In business format franchising, the franchisor prescribes for the franchisee a complete plan, or format, for managing and operating the establishment. The plan provides step-by-step procedures for major aspects of the business and, anticipating most management problems, provides a complete matrix for management decisions confronted by the franchisees. The major advantage of buying a business format franchise is that the “system,” the means for distributing goods and or services, has been developed, tested, and associated with the trademark. As a result, rapid expansion of a successful retail concept can occur more quickly than through company-owned expansion.*
Sales by business format franchisors continued to increase steadily throughout the 1990s and into the 21st century. In 2001, comparing business format franchising to product distribution franchising, business format franchising had about 4.3 times as many establishments, employed 4 times as many workers, generated 2.5 times the payroll, and produced nearly 3 times as much output.
*Dave Thomas and Michael Seid, Franchising for Dummies 13 (IDG Books Worldwide, Inc. 2000).
WHAT ARE THE MAJOR GROWTH INDUSTRIES IN "BUSINESS FORMAT" FRANCHISING?
As the economy becomes more service and technology oriented, as more women enter the work force, and as a larger percentage of the population grows older, growth areas in franchising are responding to these changes. The industry categories in franchising that are expected to continue to experience rapid growth for the start of the new century are service-related fields such as home repair and remodeling, carpet cleaning, household furnishings, and various other maintenance and cleaning services; business support services including accounting, mail processing, advertising services, package wrapping and shipping, personnel and temporary help services, and printing and copying services; automotive repairs and services such as quick-lube and tune-up; and other areas such as environmental services, hair salons, health aids and services, computers, clothing, children's services, educational products and services, and telecommunications services.
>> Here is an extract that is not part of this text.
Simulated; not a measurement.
{"formula": "InAs", "space_group": "F-43m", "property": "the electronic and static permittivities, Born charges and optical vibrations at Γ", "method": {"name": "the dielectric response, starting from the crystal as relaxed in r²SCAN+D4", "program": "our DFT code", "as_run": ["Our DFT code calculated the response to a field by perturbation theory in r²SCAN, and the vibrations at Γ from displacements in r²SCAN+D4, for the relaxed crystal."], "in_general": "Perturbation theory gives the electronic permittivity and, except in most magnets, the Born charges. Where it can't take the ground state's functional, another stands in. Harmonic vibrations give the ions' part. Against measurements, r²SCAN's electronic permittivity was typically 5% off (HSE06's 2%), at worst 31% high or 66% low, and the top frequency 3%. Across 120 crystals, r²SCAN's static permittivity was typically 4% off below 20, and 21% above. Our DFT code gives the electrons' response and force constants. A repeat uses VASP. Our own scripts take slopes where runs give only forces or Berry phases, impose symmetry and sum rules, find the modes, and apply Gonze and Lee's formulas.", "caveats": ["In our tests r²SCAN's ε∞ was 7% above measurement in GaAs, but 29% in Cu₂O, whose band edge has d states."]}, "notes": ["Our DFT code calculated the response to a field by perturbation theory in r²SCAN, and the vibrations at Γ from displacements in r²SCAN+D4, for the relaxed crystal."], "caution": "Some of these results are doubtful; see the notes after them.", "structure": {"cell": {"a": 6.088}, "sites": [["In", "4a", 0, 0, 0], ["As", "4c", 0.25, 0.25, 0.25]], "relaxed_in": "r²SCAN+D4", "starting_structure": "a measured one from the Crystallography Open Database"}, "values": {"electronic_permittivity": null, "static_permittivity": null, "refractive_index": null, "birefringence": null, "lowest_optical_vibration_at_Γ_in_cm⁻¹": null, "highest_vibration_at_Γ_without_the_longitudinal_shift_in_cm⁻¹": null, "highest_vibration_at_Γ_with_the_longitudinal_shift_in_cm⁻¹": null}, "notes_on_the_results": {"notes": ["This tool's values are printed only as calculated, and are too unsure to count as results. In r²SCAN+D4 the least direct gap is only 0.14 eV, which is under the limit that we set for relying on the response to a field.", "Electronic permittivity ε∞, with the ions held: 13.98. Well below the gap and above the vibrations, the mean gives a refractive index of 3.740. In r²SCAN, whose gaps are usually too narrow, the least direct gap is only 0.14 eV, so the index and the figures that follow from it may be too large. In our tests r²SCAN's ε∞ was 7% above measurement in GaAs, but 29% in Cu₂O, whose band edge has d states.", "Born charges in e, as means over directions: In +2.60, As −2.60.", "Static permittivity, with the ions free and the cell held: 16.8. The ions' part comes from the vibration at 213 cm⁻¹, whose kinetic energy is 61% As and 39% In.", "Optical vibrations at Γ, without the longitudinal shift, in cm⁻¹: 213* (×3). Those marked * are infrared-active. With the field that a long polar wave brings, the highest frequency in any direction is 234 cm⁻¹."], "on_the_method": {"caveats": ["This tool's values are printed only as calculated, and are too unsure to count as results.", "In r²SCAN, whose gaps are usually too narrow, the least direct gap is only 0.14 eV, so the index and the figures that follow from it may be too large."]}}, "run_times": {"this_calculation": ["Our DFT code, r²SCAN+D4 finite-difference Γ-point phonons with their ground state (2 atoms, 9×9×9 k-mesh): 8 s on 4 vCPUs (Intel Xeon).", "Our DFT code, r²SCAN DFPT permittivity and Born charges with their ground state (2 atoms, 9×9×9 k-mesh, 12×12×12 non-uniform k-mesh for the field's response in a reduced basis): 63 s on 4 vCPUs (Intel Xeon).", "Together these used 4.7 vCPU-minutes."]}}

While it is important to consider industry growth before investing in a franchise, it is more important to analyze an individual franchise company's track record, keeping in mind that quick growth does not always spell success. A franchise organization that grows too quickly might not have a service team in place to support all of the units properly. Overall, long range trends indicate a steady, solid growth in business format franchising. Some will fall by the wayside, as is natural with any business, but others may well be the “household name” franchise success stories of tomorrow.
SPECIFICALLY, WHAT KINDS OF BUSINESSES LEND THEMSELVES TO FRANCHISING?
Virtually every business form you can imagine. The International Franchise Association now lists more than 75 different categories to describe its members. Typically, you would think of fast food and restaurants first when thinking of franchising, but franchising covers the spectrum from almost A to Z, from advertising/direct mail to construction to dating services to home inspection to security systems to video sales and rentals. Printing and copying services, maid services, computer services, cleaners, lawn care services, real estate, hotels and motels, and travel agencies are excellent examples of successfully applying franchising to established industries.
ARE THE "LOOK-ALIKE" CHARACTERISTICS OF FRANCHISES A DISADVANTAGE? DON'T CONSUMERS WANT VARIETY?
The increasingly mobile American consumer has come to depend on and appreciate the consistent quality of franchised products and services. Today, no matter where they go, people expect and want the same quality, which is why consumers so often stop at franchised establishments. The ability to easily recognize a franchised store, restaurant or hotel from the outside guarantees there will be no surprises or disappointments on the inside. Quite simply, the public knows what to expect and likes it that way.